The facade element 1A may be provided also with a side waterproofing membrane 9 fixed, for instance glued, on the inner face 32A of the facade element 1A and extending either on the right side of the facade element 1, beyond its right edge 36A, or on the left side of the facade element 1, beyond its left edge 35A (see FIG. 18 ; the side waterproofing membrane 9 of the facade element 1A is not represented in FIGS. 6 and 7 for clarity). The side waterproofing membrane 9 is intended to close the lateral gap between two laterally adjacent facade elements 1A, 1B of a building facade. The side waterproofing membrane 9 is configured more precisely to extend from the inner face 32A of one of these two facade elements, to the inner face 32B of the other of these two facade elements, across the lateral gap mentioned above (see, e.g., FIG. 17 ).
The side waterproofing membrane 9 is substantially rectangular.

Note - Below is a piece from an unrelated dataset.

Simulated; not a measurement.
{"formula": "Mn3VSb2(PO4)6", "space_group": "R3", "property": "band gap and magnetic moments under pressure", "method": {"name": "r²SCAN+U (U = 1.7 eV on Mn and 1 eV on V), from cells of slightly less and more volume with the shape and atoms relaxed, at 0 K", "program": "dft", "known_error": "In our tests of r²SCAN on nine mostly stiff crystals without moments, the gap's dE/d ln V was on average 1.0 eV from the measured one and its dE/dP 7 meV per GPa, though a soft crystal's error per GPa can be many times that, and those tests say nothing of a magnet's slopes."}, "notes": ["The slopes leave out spin–orbit coupling, which can change them.", "The remaining notes are on the crystal's structure and ground state.", "In our tests on oxides, the gap in r²SCAN with a U missed measured ones by 0.5 eV on average, and was about as often too wide as too narrow.", "r²SCAN+U can choose the wrong magnetic order, or give one to a crystal that really has none."], "caution": "Some of these results are doubtful; see the notes after them.", "structure": {"cell": {"a": 8.428, "c": 22.809}, "sites": [["Mn", "3a", 0, 0, 0], ["Mn", "3a", 0, 0, 0.1719], ["Mn", "3a", 0, 0, 0.4863], ["V", "3a", 0, 0, 0.6947], ["Sb", "3a", 0, 0, 0.3148], ["Sb", "3a", 0, 0, 0.8594], ["P", "9b", 0.0056, 0.7218, 0.5886], ["P", "9b", 0.0234, 0.3589, 0.7551], ["O", "9b", 0.0302, 0.8253, 0.5323], ["O", "9b", -0.0448, 0.1537, 0.7422], ["O", "9b", 0.0286, 0.8249, 0.6445], ["O", "9b", 0.0395, 0.2357, 0.0328], ["O", "9b", 0.0593, 0.8534, 0.2558], ["O", "9b", 0.1548, 0.4127, 0.8067], ["O", "9b", 0.19, 0.4779, 0.102], ["O", "9b", 0.1521, 0.6588, 0.5871]], "relaxed_in": "r²SCAN+U (U = 1.7 eV on Mn and 1 eV on V)", "starting_structure": "a calculated one from the Materials Project"}, "values": {"gap_slope_with_pressure_meV_per_GPa": null, "gap_slope_with_log_volume_eV": null, "least_direct_gap_slope_with_log_volume_eV": null, "log_moment_slope_with_log_volume": 0.16, "hydrostatic_bulk_modulus_GPa": 42.8}, "ground_state": {"method": "r²SCAN+U", "program": "dft", "energy_above_hull_meV_per_atom": 91, "band_gap_eV": 0.94, "band_gap_with_spin_orbit_eV": 0.94, "magnetic_order": "ferrimagnetic", "kind_of_order_is_decided_in_this_method": false}, "notes_on_the_results": {"notes": ["With 2% less and more volume (steps of 0.02 in ln V), and the shape and atoms relaxed, in the same magnetic order, the pressure changes by +0.80 and −0.92 GPa, which is a bulk modulus of 42.8 GPa. Each 1% of volume changes a by 0.55% and c by −0.09%.", "The r²SCAN+U gap changes by −56 meV when squeezed and by −159 meV when stretched. Those make no single slope. The squeezed side alone gives a dE/d ln V of 2.79 eV and the stretched side −7.96, and neither counts as a result.", "The least direct gap changes by −15 meV when squeezed and by −95 meV when stretched. Those make no single slope. The squeezed side alone gives a dE/d ln V of 0.76 eV and the stretched side −4.77, and neither counts as a result.", "The integral of the spin density's size, which is 0.40 μB per atom, changes by −0.35% when squeezed and by +0.29% when stretched, so d ln m/d ln V is 0.16. The net moment doesn't change.", "A small strain leads to a lower energy, so the structure may be unstable, and these results are for it with its symmetry kept.", "The remaining notes are on the crystal's structure and ground state.", "The crystal's relaxation moved far from the starting structure.", "The magnetic order is undecided, since the lowest states are too close to rank with confidence.", "The gap depends on the order: in r²SCAN+U and on the same k-points, another state, with a net moment of 14.0 μB per formula unit, has a gap that is 0.16 eV narrower."]}, "run_times": {"this_property": ["r²SCAN+U relaxation in a fixed cell, 7 runs (36 atoms, 98 k-points, spin-polarised): from 2.4 min (7 steps) to 5.1 min (9 steps) on 16 vCPUs (Intel Xeon), summing to 24 min.", "r²SCAN+U single point with band energies, 3 runs (36 atoms, 98 k-points, bands at 35 k-points, spin-polarised): 90 to 96 s each on 16 vCPUs (Intel Xeon), summing to 4.6 min.", "Together these used 7.5 vCPU-hours."]}}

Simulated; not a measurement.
{"formula": "YCuTe2", "space_group": "P3m1", "property": "point defect", "of": {"defect": "Zr on Y's site"}, "method": {"name": "DD-RSH-CAM supercell at one k-point, with the atoms held where r²SCAN+rVV10 left them after a search in PBEsol, and corrected for its size", "program": "VASP 6.6.1, with our DFT code for the band gap and the permittivities, and pydefect 0.10.1 for the correction", "known_error": "Seventeen donors' levels were 0.19 eV from measured ones on average, but the six deeper than 0.1 eV were 0.4 off and the worst 1.7."}, "notes": ["Charges from +1 to −3 were calculated, in a supercell of 48 atoms whose images lie 11.0 Å apart. There, at one mean-value k-point, away from Γ, VASP relaxed 24 defect structures with PBEsol, and then, with r²SCAN+rVV10, the best at each charge that the defect held. A relaxation stops, often at its first step in the second functional, once it is predicted to gain under 4 meV more in the first or 8 meV in the second, and that gain is counted. One that runs out of steps may have up to 50 meV left. The size correction (after Kumagai and Oba) uses a static permittivity of 13.5 to 18.2 by axis.", "Where Zr has a partly filled d or f shell, its levels are less sure, since its structures and spins come from semilocal functionals, and a hybrid too can misplace such a shell.", "Only the nearest neighbours are listed, so longer bonds may be left out.", "The remaining notes are on the crystal's structure and ground state.", "r²SCAN+rVV10 puts Cu's and Ag's filled d levels too high, so such a compound's gap is typically 0.6 to 1.1 eV too narrow, and can close.", "With spin–orbit coupling a gap in r²SCAN+rVV10 is usually too narrow, so it needn't be nearer the real one than the gap without."], "caution": "The crystal's structure or ground state is in some doubt; see the notes after the results.", "values": {"host_band_gap_eV": 1.2}, "structure": {"cell": {"a": 4.323, "c": 6.856}, "sites": [["Y", "1a", 0, 0, 0], ["Cu", "1b", "1/3", "2/3", 0.3732], ["Te", "1b", "1/3", "2/3", 0.7523], ["Te", "1c", "2/3", "1/3", 0.2771]], "relaxed_in": "r²SCAN+rVV10", "starting_structure": "a calculated one from the Open Quantum Materials Database"}, "ground_state": {"method": "r²SCAN+rVV10", "program": "our DFT code", "energy_above_hull_meV_per_atom": 29, "magnetic_order": "none"}, "notes_on_the_results": {"notes": ["VASP then ran DD-RSH-CAM on five of the defect's structures and on the perfect cell, with the atoms held. Those are the states that were stable in r²SCAN or might become so, with any other spin that lay lowest in PBEsol but that neither of the two could hold, and the hybrid hasn't tested any other charge. The valence-band top is the perfect cell's highest level, moved by r²SCAN's step from its k-point to the true top, and the gap of 1.2 eV is DD-RSH-CAM's by our DFT code. These values leave out spin–orbit coupling, which narrows the ground state's gap by 0.23 eV. DD-RSH-CAM's share of exact exchange falls from 100% at short range to 9% at long range, which is the inverse of the crystal's electronic permittivity, and is half way between at 0.4 Å. In our tests DD-RSH-CAM gives Cu₂O its measured gap, but makes those of CuCl, CuBr and CuI 0.5 to 0.8 eV too wide.", "As the Fermi level rises through the gap, the defect's charge goes from +1 to 0. (+1/0) lies 0.72 eV above the valence-band top and 0.47 eV below the conduction-band bottom. No negative state was found to be stable in the gap (though the crossing (0/−1) lies only 0.15 eV inside the conduction band).", "Counting from the valence-band top, the study from r²SCAN+rVV10's energies, in HSE06's gap of 1.1 eV, has (+1/0) at 0.68 eV. That puts (+1/0) 0.44 eV below HSE06's conduction-band bottom.", "At a charge of +1, it has 6 Te at 2.87 to 3.08 Å and 3 Cu at 3.52 to 3.56 Å, where Y had 6 Te at 3.02 to 3.14 Å and 3 Cu at 3.57 Å. At a charge of 0, with one unpaired electron and 80% of the atoms' spin on one Zr, it has 6 Te at 2.90 to 3.10 Å and 3 Cu at 3.59 to 3.66 Å, where Y had 6 Te at 3.02 to 3.14 Å and 3 Cu at 3.57 Å.", "The remaining notes are on the crystal's structure and ground state.", "Another structure of this formula, one from the Materials Project in space group P2/m, lies 7 meV per atom below the crystal."]}, "run_times": {"this_property": ["Our DFT code, r²SCAN DFPT permittivity and Born charges with their ground state (4 atoms, 196 k-points, 700-point k-mesh for the density and further k-points of its own for the field's response): 65 s on 4 vCPUs (AMD EPYC).", "Our DFT code, RPA@r²SCAN dielectric matrix at one q-point with its ground state (4 atoms, 9 k-points, 996 empty bands, 150 eV screening cutoff): 17 s on 16 vCPUs (AMD EPYC).", "Our DFT code, DD-RSH-CAM single point, 2 runs (4 atoms, 196 k-points): 31 s each on 16 vCPUs (AMD EPYC).", "Our DFT code, DD-RSH-CAM's screened stand-in single point with band energies (4 atoms, 196 k-points, bands at 3 k-points): 49 s on 16 vCPUs (AMD EPYC).", "Our DFT code, r²SCAN single point, 2 runs (4 atoms): 6 s (108 k-points) and 9 s (450 k-points) on 4 vCPUs (AMD EPYC).", "Our DFT code, r²SCAN single point with band energies, 3 runs (4 atoms, 243 k-points): from 10 s (bands at 12 k-points) to 15 s (bands at 142 k-points) on 4 vCPUs (AMD EPYC), summing to 36 s.", "Our DFT code, HSE06 single point with band energies (4 atoms, 196 k-points, bands at 3 k-points): 43 s on 16 vCPUs (AMD EPYC).", "Our DFT code, HSE06 single point (4 atoms, 196 k-points): 27 s on 16 vCPUs (AMD EPYC).", "Our DFT code, r²SCAN single point with band energies (4 atoms, 240 k-points, bands at 4 k-points): 5 s on 4 vCPUs (AMD EPYC).", "Our DFT code, r²SCAN DFPT Γ-point phonons, permittivity and Born charges with their ground state (4 atoms, 196 k-points, 700-point k-mesh for the density and further k-points of its own for the field's response): 81 s on 4 vCPUs (AMD EPYC).", "pydefect, finite-size charge corrections, 38 runs: 2 to 3 s each on 4 vCPUs, summing to 82 s.", "Its runs, timed or not, include those on the perfect crystal, and the semilocal search for the defect's structures."]}}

It extends beyond the right edge 36A (or, alternatively, beyond the left edge) of the facade element, over a length that is greater than the length l of the overhangs 41A, 42A, 51A, 52A, as the side waterproofing membrane 9 is configured to extend up to another adjacent facade element, across the gap maintained between them (see, e.g., FIG. 18 ). The width of the side waterproofing membrane 9 (that is to say its extent in a direction parallel to the upper or lower edge 33A, 34A of the facade element), may be comprised between 8 and 16 centimeters, for instance. The side waterproofing membrane 9 may be made of the same material than the upper and lower waterproofing membranes 4A, 5A, and may have the same thickness.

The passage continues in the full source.